Intriguing items found by members of the Museum of London Archeology team during their three-month dig at the Shoreditch site included old pipes, pieces from an Elizabethan children’s game and an object described as a part of a clay figure depicting the Roman god Bacchus sitting astride a barrel.
The archeologists, who found remnants of a playhouse known as The Curtain Theatre, have located the stage itself, which they say is much longer than first thought.
They have also found evidence of what they describe as an “unusual passageway” beneath the stage.
Glass beads and pins, which may have come from actors’ costumes, were also discovered, along with drinking vessels and clay pipes, which are likely to have belonged to revelling theatregoers and actors.
Previous finds have included fragments of a rudimentary sound system dating from the 16th century.
Senior archaeologist Heather Knight said: “Finding evidence for one of the first stages that was specifically built for plays at the end of the dig was hugely exciting and significant. This exciting discovery could transform our understanding of the evolution of Elizabethan theatres.
“It also raises questions about the function of the theatre and the types of entertainment that might have been staged here. For example, did the unusual shape and layout of the Curtain stage influence the plays such as ‘Henry V’ and ‘Romeo and Juliet’ that Shakespeare wrote before his company moved to the Globe with a different stage?
“As well as drama, could the Curtain’s stage space have been used for sporting spectacles?
“With the excavation now complete, our plan is to do more in-depth analysis of the finds and further research that will shed some light on some of these mysteries.”
The remains of the theatre, one of London’s oldest, are to be preserved in situ and will become the centrepiece of The Stage, a mixed-use high rise building development containing offices, retail space and flats.
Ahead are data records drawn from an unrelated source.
{"formula": "TaCo₆Al", "sg": "P6̄m2, hexagonal", "xc": "DFT-r2SCAN", "DOS within ~0.4 eV of E_F [states/eV per atom]": 0.962, "degree of spin polarisation around E_F [%]": -66.90, "maximum spin magnetic moment on a single atom [μB]": 1.363}
{"formula": "VW₂GeSi₅", "sg": "I4mm, tetragonal", "case": "Mo substitutional on vanadium, site fraction 1/4", "xc": "optB86b-vdW", "DOS within ~0.4 eV of E_F [states/eV per atom]": 0.247}
{"formula": "MgYCu₄", "sg": "F4̄3m, cubic", "case": "neutral Y-site vacancy, supercell of 24 atoms", "xc": "DFT-PBEsol", "DOS within ~0.4 eV of E_F [states/eV per atom]": 0.504}
{"formula": "CoPt₃Al₄", "sg": "R3, rhombohedral", "xc": "DFT-PBEsol", "DOS within ~0.4 eV of E_F [states/eV per atom]": 0.537, "G_VRH [GPa]": 70.77, "Hill Young's modulus E_H [GPa]": 189.3, "highest Gamma-point phonon wavenumber of the calculated cell [1/cm]": 372.5, "energy relative to the composition-weighted average of PtAl and CoAl in their P213 forms [meV/atom]": 25.68, "Poisson's ratio from the Hill-averaged bulk and shear moduli": 0.337}
{"formula": "Mg₅Ag₂Zn", "sg": "Pbam, orthorhombic", "case": "Li substitutional on Zn, site fraction 1/4", "xc": "DFT-HSE06", "DOS within ~0.4 eV of E_F [states/eV per atom]": 0.255}
{"formula": "Ba₄RhO", "sg": "P2/m, monoclinic", "case": "neutral Rh self-interstitial, supercell of 24 atoms", "xc": "DFT-HSE06", "DOS within ~0.4 eV of E_F [states/eV per atom]": 0.489}
{"formula": "Ti₂STe₃", "sg": "Pm, monoclinic", "xc": "MS-PBEl", "DOS within ~0.4 eV of E_F [states/eV per atom]": 0.410}
{"formula": "Sn₄S₃Se₂Te₃", "sg": "P3m1, trigonal", "case": "neutral S-on-Sn antisite (site 2 of 4), supercell of 36 atoms", "xc": "vdW-DF", "DOS within ~0.4 eV of E_F [states/eV per atom]": 0.221}
{"formula": "LaAg₄Zn", "sg": "F4̄3m, cubic", "case": "Au substitutional on Ag, site fraction 1/16", "xc": "r2SCAN+rVV10", "DOS within ~0.4 eV of E_F [states/eV per atom]": 0.441}
{"formula": "Ca2Cu3ZnGe4", "sg": "P-4m2", "case": "neutral Ca vacancy, 30-atom cell", "xc": "DFT-PBEsol", "DOS within ~0.4 eV of E_F [states/eV per atom]": 0.356}
{"formula": "SrCaAuSi₃", "sg": "Fmmm, orthorhombic", "case": "Ag substitutional on Au, site fraction 1/4", "xc": "DFT-r2SCAN", "DOS within ~0.4 eV of E_F [states/eV per atom]": 0.190}
{"formula": "TiMoReS₆", "case": "freestanding sheet", "xc": "optB88-vdW", "DOS within ~0.4 eV of E_F [states/eV per atom]": 0.184}
{"formula": "Pt₂PdTe₆", "sg": "P3̄1m, trigonal", "xc": "rVV10", "DOS within ~0.4 eV of E_F [states/eV per atom]": 0.426}
{"formula": "D03 Fe₃Ge", "xc": "TASK", "DOS within ~0.4 eV of E_F [states/eV per atom]": 0.690, "degree of spin polarisation around E_F [%]": -54.38, "maximum spin magnetic moment on a single atom [μB]": 2.671, "experimental value": "Fe3Ge (Pm-3m): ordered moment = 2.2 μB (for Fe, by magnetisation measurements)"}
{"formula": "CaCu2O3", "sg": "Pmmn", "case": "Ga substituting for Cu, 1 in 16", "xc": "DFT-HSE06", "DOS within ~0.4 eV of E_F [states/eV per atom]": 0.193}
{"formula": "V₄AuAlC₂", "sg": "P6̄m2, hexagonal", "case": "neutral Al-site vacancy, supercell of 32 atoms", "xc": "DFT-r2SCAN", "DOS within ~0.4 eV of E_F [states/eV per atom]": 0.602}
{"formula": "Zr₃PtNi₂Zn₃", "sg": "P31m, trigonal", "case": "neutral Zn-on-Ni antisite, supercell of 27 atoms", "xc": "SOGGA", "DOS within ~0.4 eV of E_F [states/eV per atom]": 0.716}
{"formula": "Ta₃Nb₄N₇", "sg": "Amm2, orthorhombic", "case": "C substitutional on N (site 1 of 7), dopant: C, 14.3%", "xc": "r2SCAN+SOC", "DOS within ~0.4 eV of E_F [states/eV per atom]": 0.259}
{"formula": "Ti₄InSnC₂", "sg": "P6̄m2, hexagonal", "case": "Mg substitutional on In, site fraction 1/4", "xc": "DFT-HSE06", "DOS within ~0.4 eV of E_F [states/eV per atom]": 0.307}
{"formula": "MoRu₂Ni", "sg": "P4/mmm, tetragonal", "case": "Co substitutional on Ru, site fraction 1/16", "xc": "DFT-PBEsol", "DOS within ~0.4 eV of E_F [states/eV per atom]": 0.839, "degree of spin polarisation around E_F [%]": 0.14, "net magnetic moment of the simulation cell (spin only) [μB]": 1.548, "maximum spin magnetic moment on a single atom [μB]": 1.013}
{"formula": "Nb₂Rh₉Zn", "sg": "P4/mmm, tetragonal", "case": "Ti substitutional on Nb, dopant: Ti, 12.5%", "xc": "DFT-HSE06", "DOS within ~0.4 eV of E_F [states/eV per atom]": 0.515}
{"formula": "Fe3Se4", "sg": "R-3", "case": "Ni substituting for Fe, 1 in 12", "xc": "BEEF-vdW", "DOS within ~0.4 eV of E_F [states/eV per atom]": 0.670, "degree of spin polarisation around E_F [%]": -9.21, "net magnetic moment of the simulation cell (spin only) [μB]": 17.89, "maximum spin magnetic moment on a single atom [μB]": 1.861}
{"formula": "BaRh₂Zn₂", "sg": "I4/mmm, tetragonal", "case": "neutral Rh self-interstitial, supercell of 25 atoms", "xc": "optPBE-vdW", "DOS within ~0.4 eV of E_F [states/eV per atom]": 0.528}
{"formula": "FePd2Au", "sg": "P4/mmm", "case": "neutral Fe vacancy, 32-atom cell", "xc": "DFT-r2SCAN", "DOS within ~0.4 eV of E_F [states/eV per atom]": 0.576, "degree of spin polarisation around E_F [%]": -54.61, "net magnetic moment of the simulation cell (spin only) [μB]": 27.63, "maximum spin magnetic moment on a single atom [μB]": 3.378}
{"formula": "TiNi₄Al₅", "sg": "P4/mmm, tetragonal", "case": "Ag substitutional on Ni (site 2 of 2), site fraction 1/16", "xc": "DFT-HSE06", "DOS within ~0.4 eV of E_F [states/eV per atom]": 0.343}
{"formula": "TaNbC₂", "sg": "P1̄, triclinic", "case": "neutral C-site vacancy (site 2 of 5), supercell of 32 atoms", "xc": "HSE03", "DOS within ~0.4 eV of E_F [states/eV per atom]": 0.307}
{"formula": "MgScIr₄Ga₂", "sg": "P4/mmm, tetragonal", "xc": "TM", "DOS within ~0.4 eV of E_F [states/eV per atom]": 0.192}
{"formula": "La₃Ir₇Pd₂", "sg": "C2/m, monoclinic", "case": "Pt substitutional on Ir (6-fold site), site fraction 1/21", "xc": "r2SCAN+D3(BJ)+SOC", "DOS within ~0.4 eV of E_F [states/eV per atom]": 0.732}
{"formula": "Au₄Sn₃", "sg": "I4̄3d, cubic", "xc": "DFT-r2SCAN", "DOS within ~0.4 eV of E_F [states/eV per atom]": 0.346}
{"formula": "corundum-type Ti₂O₃", "sg": "R3̄c, rhombohedral", "xc": "OFR2", "DOS within ~0.4 eV of E_F [states/eV per atom]": 0.566}
{"formula": "Cu₇GaAl₄", "sg": "P1̄, triclinic", "case": "neutral Al-site vacancy (next to 3 Al, 8 Cu and 1 Ga), supercell of 24 atoms", "xc": "r2SCAN+D3(BJ)-ATM", "remark": "doubtful", "DOS within ~0.4 eV of E_F [states/eV per atom]": 0.232}
{"formula": "Ba2Pd4ZnIn3", "sg": "C222", "xc": "DFT-HSE06", "DOS within ~0.4 eV of E_F [states/eV per atom]": 0.436}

Archeological discoveries will go on public display in a visitor’s centre on the site, and budding poets are being invited to submit a poem which will be showcased in 2019.
The entries must be a sonnet or a limerick related to Shakespeare or Shoreditch.
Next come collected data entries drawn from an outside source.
First-principles data

H3SBr (R3m) / HSE06+D3 (remark: without LO-TO splitting) / maximum zone-center phonon frequency (no LO-TO splitting) 2249 cm^-1
alpha-Ti (P6_3/mmc), uniaxial strain ε = -1% along [11-20] / MACE-MPA-0 (machine-learned potential) (remark: without LO-TO splitting) / maximum zone-center phonon frequency (no LO-TO splitting) 116 cm^-1
Ga5As4Sb (R3m), under 6 GPa / BEEF-vdW (remark: without LO-TO splitting) / maximum zone-center phonon frequency (no LO-TO splitting) 281 cm^-1
In2CuAuSe4 (I-4) / BEEF-vdW (remark: without LO-TO splitting) / maximum zone-center phonon frequency (no LO-TO splitting) 193 cm^-1
AlZr2Y (P4/mmm) / DFT (PBEsol) (remark: without LO-TO splitting) / maximum zone-center phonon frequency (no LO-TO splitting) 237 cm^-1
A15 AuTa3 (Pm-3n) / HSE12 (remark: without LO-TO splitting) / maximum zone-center phonon frequency (no LO-TO splitting) 265 cm^-1
Nb2KRbO6 (R3m) / DFT (r2SCAN) (remark: without LO-TO splitting) / maximum zone-center phonon frequency (no LO-TO splitting) 883 cm^-1
Bi4SnAl2Zn (I-42m) / PET-OMAD-S (machine-learned potential) (remark: without LO-TO splitting) / maximum zone-center phonon frequency (no LO-TO splitting) 275 cm^-1
GaCuLaCa (F-43m) / vdW-DF-C09 (remark: without LO-TO splitting) / maximum zone-center phonon frequency (no LO-TO splitting) 184 cm^-1
Hf2Mn3Ga (R-3m), +1% biaxial strain in the (0001) plane, other dimensions held / DFT (r2SCAN) (remark: without LO-TO splitting) / maximum zone-center phonon frequency (no LO-TO splitting) 339 cm^-1
wurtzite GaN (P63mc), +1% biaxial strain in the (10-10) plane / PBE0 (remark: without LO-TO splitting) / maximum zone-center phonon frequency (no LO-TO splitting) 695 cm^-1; vs lab value: unstrained GaN (P63mc): highest zone-centre phonon 692 cm⁻¹ (300 K, inelastic x-ray scattering)
Pt4La4SbP3 (Imm2) / DFT (r2SCAN) (remark: without LO-TO splitting) / maximum zone-center phonon frequency (no LO-TO splitting) 353 cm^-1
Cd2Zn2S3Te (P3m1), on the lattice of Mg2Zn2S3Te / DFT (r2SCAN) (remark: without LO-TO splitting) / maximum zone-center phonon frequency (no LO-TO splitting) 344 cm^-1
GaZr2Sb3 (P-4m2) / PET-MAD-S 1.6 (machine-learned potential) (remark: without LO-TO splitting) / maximum zone-center phonon frequency (no LO-TO splitting) 188 cm^-1
Bi2SeS (R3m) / DFT-LDA (remark: without LO-TO splitting) / maximum zone-center phonon frequency (no LO-TO splitting) 164 cm^-1
PbNi2Pt (I-4m2), with the lattice vectors of PtNi2Ga / MACE-MPA-0 (machine-learned potential) (remark: without LO-TO splitting) / maximum zone-center phonon frequency (no LO-TO splitting) 268 cm^-1
In2CdMg9 (P-3m1) / MACE-MPA-0 (machine-learned potential) (remark: without LO-TO splitting) / maximum zone-center phonon frequency (no LO-TO splitting) 215 cm^-1
Nb3Ta4 (P6/mmm), (0001) plane strained biaxially by -3.6% / hybrid DFT (HSE06) (remark: without LO-TO splitting) / maximum zone-center phonon frequency (no LO-TO splitting) 358 cm^-1
Ga2MgGeN4 (I-42m), uniaxial strain ε = -0.5% along [001] / DFT (r2SCAN) (remark: without LO-TO splitting) / maximum zone-center phonon frequency (no LO-TO splitting) 729 cm^-1
LaAg2GeSi (I4mm), +1.2% biaxial strain in the (001) plane / DFT (PBEsol) (remark: without LO-TO splitting) / maximum zone-center phonon frequency (no LO-TO splitting) 355 cm^-1
Nb5Pd (Cmmm) / DFT (PBEsol) (remark: without LO-TO splitting) / maximum zone-center phonon frequency (no LO-TO splitting) 241 cm^-1
Ca6S5Se (C2/m), at 6 GPa / DFT (r2SCAN) (remark: without LO-TO splitting) / maximum zone-center phonon frequency (no LO-TO splitting) 302 cm^-1
MgBaTe2 (R-3m) / PET-OMAD-S (machine-learned potential) (remark: without LO-TO splitting) / maximum zone-center phonon frequency (no LO-TO splitting) 202 cm^-1
CdHe2SnF6 (Fm-3m) / SevenNet-l3i5 (machine-learned potential) (remark: without LO-TO splitting) / maximum zone-center phonon frequency (no LO-TO splitting) 547 cm^-1
Al2GaP3 (Imm2), under 2 GPa / DFT (r2SCAN) (remark: without LO-TO splitting) / maximum zone-center phonon frequency (no LO-TO splitting) 460 cm^-1
NbLaBa2O6 (C2/m), uniaxial strain ε = +2% along [100] / DFT (PBEsol) (remark: without LO-TO splitting) / maximum zone-center phonon frequency (no LO-TO splitting) 749 cm^-1
Zn3CdS2Se2 (P3m1) / DFT (PBEsol) (remark: without LO-TO splitting) / maximum zone-center phonon frequency (no LO-TO splitting) 331 cm^-1
3R-MoS2 (R3m), at 4 GPa / PET-MAD-S 1.6+D3(BJ) (machine-learned potential) (remark: without LO-TO splitting) / maximum zone-center phonon frequency (no LO-TO splitting) 447 cm^-1; vs lab value: MoS2 (P63/mmc) at ambient pressure: highest zone-centre phonon 470 cm⁻¹ (300 K, infrared reflectivity)
GaBAs2 (R3m) / DFT (r2SCAN) (remark: without LO-TO splitting) / maximum zone-center phonon frequency (no LO-TO splitting) 646 cm^-1
CuSiSO2 (Pmc2_1) / rVV10 (remark: without LO-TO splitting) / maximum zone-center phonon frequency (no LO-TO splitting) 898 cm^-1
Al2CaO4 (P2_1/m), (001) plane strained biaxially by -1.6% / hybrid DFT (HSE06) (remark: without LO-TO splitting) / maximum zone-center phonon frequency (no LO-TO splitting) 800 cm^-1
AlFe4VSi2 (R-3m), biaxially strained by -2.25% in the (10-10) plane, cell otherwise fixed / DFT (PBEsol) (remark: without LO-TO splitting) / maximum zone-center phonon frequency (no LO-TO splitting) 428 cm^-1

More details can be found here and entries will be reviewed by a panel of judges led by historian Michael Wood and Professor Stanley Wells, Chair of the Shakespeare Birthplace Trust.
The Curtain Theatre was one of earliest Elizabethan playhouses where people paid money to see performances and be entertained.
Fragments of ceramic money boxes have been found, which would have been used to collect the entry fees from theatregoers and then been taken to an office to be smashed and the money counted.
This office was known as the “box office”, which is the origin of the term we still use today.
Update at 12.51pm on 14 November 2016:
Shakespeare’s links to Shoreditch will be celebrated at a new exhibition space to be built next to the site where archaeologists believe Romeo and Juliet was first performed.
A planning application by The Belvedere Trust for the development was approved by Hackney Council last Wednesday (9 November).
The building would be finished with diamond pattern brick glazing to create timber framed Juliet balconies and perforated metal shutters.
There will also be a new sculpture of Shakespeare installed at the corner of New Inn Broadway and New Inn Yard.
Application documents state: “The applicants have received an expression of interest from the Department of Theatre and Performance of the Victoria and Albert Museum to work with them to implement the public exhibition space, with the potential for the display of relevant artefacts held by the V&A.”